■ **REQUIRED ACTION**:
According to the email thread below on memory issues in NFD, approximately how large is the block of memory that is allocated each time in what is called the topmost contributor for memory build up?

■ **EXCERPT TO READ**:
------

[Nfd-dev] Memory related issues with NFD.

Mon May 9 11:47:49 PDT 2016

Done: http://redmine.named-data.net/issues/3618

On Mon, May 9, 2016 at 6:58 AM, Beichuan Zhang <bzhang at cs.arizona.edu>
wrote:

> Hi Anil,
>
> Can you create a redmine issue (http://redmine.named-data.net) to
> document all the information and discussion in one place? Most of us are
> working on paper deadline this week, so response may be slow.
>
> Thanks,
>
> Beichuan
>
> On May 9, 2016, at 1:39 AM, Anil Jangam <anilj.mailing at gmail.com> wrote:
>
> I tried to investigate using the stack tracer got from Valgrind report.
> Can you please analyze these further and check if there is an issue here?
>
> =================================
> ./NFD/rib/rib-manager.cpp
>
> 188   m_keyChain.sign(*responseData);
> 189   m_face.put(*responseData);
>
>
> ./NFD/daemon/mgmt/manager-base.cpp
>
> 98   m_keyChain.sign(*responseData);
> 99   m_face->put(*responseData);
>
>
> Here each time it is allocating ~9K block of memory. I am not sure when
> this is released, but this is the topmost contributor for memory build up.
> ./ndn-cxx/src/encoding/encoder.cpp
>
> 27 Encoder::Encoder(size_t totalReserve/* = 8800*/, size_t
> reserveFromBack/* = 400*/)
> 28   : m_buffer(new Buffer(totalReserve))
> 29 {
> 30   m_begin = m_end = m_buffer->end() - (reserveFromBack < totalReserve ?
> reserveFromBack : 0);
> 31 }
>
>
> 83     Buffer* buf = new Buffer(size);
> 84     std::copy_backward(m_buffer->begin(), m_buffer->end(), buf->end());
> 85
>
>
> =================================
> The other possibility is that dead-nonce-list is not getting cleared after
> the *loop detection duration*. Or perhaps the ndn::Block() is not released
> after the ndn::Name wireEncode() is done for the first time. This is the
> second most reason for memory build up.
> Ref:
> https://github.com/named-data/NFD/blob/master/daemon/table/dead-nonce-list.hpp#L39
>
> ./NFD/daemon/table/dead-nonce-list.cpp
>
> 105 DeadNonceList::Entry
> 106 DeadNonceList::makeEntry(const Name& name, uint32_t nonce)
> 107 {
> 108   Block nameWire = name.wireEncode();
>
>
> ./ndn-cxx/src/encoding/block.cpp
>
> 344       m_subBlocks.push_back(Block(m_buffer,
> 345                                   type,
> 346                                   element_begin, element_end,
> 347                                   begin, element_end));
> 348
>
>
>
> On Sat, May 7, 2016 at 12:24 AM, Anil Jangam <anilj.mailing at gmail.com>
> wrote:
>
>> Hello All,
>>
>> We debugged this issue further and below are out findings.

------

■ **DATASET RECORDS**:
Computed values

| Crystal | Symmetry | Case | Theory | Result |
|---|---|---|---|---|
| AgHgPS4 | Pc | holes | r2SCAN with spin–orbit coupling | Seebeck coefficient at 300 K and a carrier concentration of 1e+18 cm⁻³ 502 μV/K; Seebeck coefficient at 300 K and a carrier concentration of 1e+19 cm⁻³ 307 μV/K; Seebeck coefficient at 300 K and a carrier concentration of 1e+20 cm⁻³ 142 μV/K; Seebeck coefficient at 300 K and a carrier concentration of 1e+21 cm⁻³ 47 μV/K |
| ordered CdTe0.25Se0.75 | R3m, rhombohedral | electron transport | HSE06 with spin–orbit coupling | Seebeck coefficient at 300 K and a carrier concentration of 1e+18 cm⁻³ -213 μV/K; Seebeck coefficient at 300 K and a carrier concentration of 1e+19 cm⁻³ -72 μV/K |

------

■ **RESPONSE AREA**:
Approximately 9K.